About Us
The Center for Advanced Radiation Sources is a department-level center within The University of Chicago that manages the operation of three sectors (currently comprising 7 beamlines) at the Advanced Photon Source (APS), a high-brilliance synchrotron X-ray source at Argonne National Laboratory. The APS is the only light source of its kind in the Western Hemisphere.
The Center carries out these functions:
- Operates APS Sectors 13, 14, and 15 with the participation of the Consortium for Advanced Radiation Sources (also called CARS). These three national user facilities together have a user base in excess of 2,500 researchers.

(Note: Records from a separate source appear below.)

Computed values

adsorbed SiF on Ni–Si-terminated NiSi(010) (lattice constants ordered b < a < c) by optB88-vdW//rev-vdW-DF2 (remark: the same calculation in rev-vdW-DF2 missed its lab check) → formation energy (against HF(g), SiH4(g) and H2(g)) -2.04 eV
a-HfO$_{2}$ (6.7 OH/nm²), reaction O-[C6H11]* + Hf(NMe2)4 → O-Hf(NMe2)3* + [C6H11]NMe2 (Hf(NMe2)4 = tetrakis(dimethylamido)hafnium) at a full inhibitor layer of 3-hexyne (bound by hexyne + H* → C6H11*; 2.5 per nm²), supercell area of 1.19 nm² by optB88-vdW//r²SCAN+rVV10 (remark: not checked against measurements; one patch of a glass that a learned potential made; the separated products may be too high) → reaction energy (from the separated reactants to the separated products) -0.54 eV
Sb-doped wurtzite GaN with Sb on 33.3% of cation sites, zero pressure, one Ga$_{32}$Sb$_{16}$N$_{48}$ SQS by DFT-PBEsol (remark: not checked against measurements; functionals disagree widely) → electromechanical coupling kt² 2.1 %
CoSi$_{2}$(113), unreconstructed fluorite lattice, miscut from (111), terraces capped by a whole Si-Co-Si triple layer, second most favourable edge in PBEsol with chemical potentials halfway between their limits, 5-coordinate Si as the most undercoordinated atom, bulk stoichiometry preserved by LDA on rescaled PBEsol geometries (remark: not checked against measurements) → surface energy 2.48 J/m²
wz-AlN with Sc on 33.3% of all cation sites, added plane by plane to adjacent (0001) layers, no applied stress, Al$_{32}$Sc$_{16}$N$_{48}$ supercell, polarization reversed uniformly by way of the layered hexagonal phase by r²SCAN+rVV10 → volume per cation site (at the transition state) 22.29 Å³, c/a ratio (at the transition state) 1.312, theoretical band gap (at the transition state) 2.91 eV
Pt2CdZn [P4/mmm] by LAK (remark: not checked against measurements) → product ρλ of resistivity and mean free path (constant mean free path, along a) 12.6 ×10⁻¹⁶ Ω m², product ρλ of resistivity and mean free path (constant mean free path, along c) 9.86 ×10⁻¹⁶ Ω m², product ρλ of resistivity and mean free path (constant mean free path, averaged over directions) 11.5 ×10⁻¹⁶ Ω m²
Si$_{4}$O$_{5}$N$_{2}$ with an amorphous structure, one NO molecule, static, min.-energy site, 1 cell, d(center–nearest atom) = 2.6 Å in pristine glass, min. contact d(N···O) = 2.75 Å by r²SCAN+rVV10 (remark: a learned potential made the glass; the search can miss sites where the gas takes an electron or reacts) → Bader charge of the molecule -0.02 e, share of the free molecule's spin that stays on it 0.95, bond length in the molecule 1.161 Å, largest displacement of an atom of the glass 0.11 Å, strain energy of the glass 0.04 eV
hexagonal Ru [P6$_{3}$/mmc], decohesion at a (0001) layer of interstitial fluorine atoms, F coverage 3.95 atoms nm⁻² or 1 per 4 primitive 1×1 cells, no net cell charge, cleavage through a 2.13 Å interlayer gap by r²SCAN+rVV10 on r²SCAN geometries (remark: not checked against measurements) → change in the relaxed work of separation per F atom (its segregation energy from the crystal to the new surface, negative if it embrittles) -5.93 eV, relative change in the relaxed work of separation (from the pure crystal's) -57.5 %, relaxed work of separation (both faces together) 2.78 J/m²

- Maintains a core staff for beamline research and development, collaboration, and user support. R&D is focused in two areas:
- design of novel optical components, such as x-ray monochromators, mirrors, shutters, slits, windows and beam stops
- development of new experimental strategies in such areas as high-speed data acquisition and reduction and x-ray phase determination.
Operations are funded by the U.S. Department of Energy, the National Institutes of Health, and the National Science Foundation, as well as through short- and long-term industrial partnerships.
The Center operates as an interdisciplinary resource that includes an extensive central design and technology team. We believe that the best science is carried out in an interdisciplinary mode and that the substantial design and technological problems each discipline faces are best attacked in a central, cooperative manner.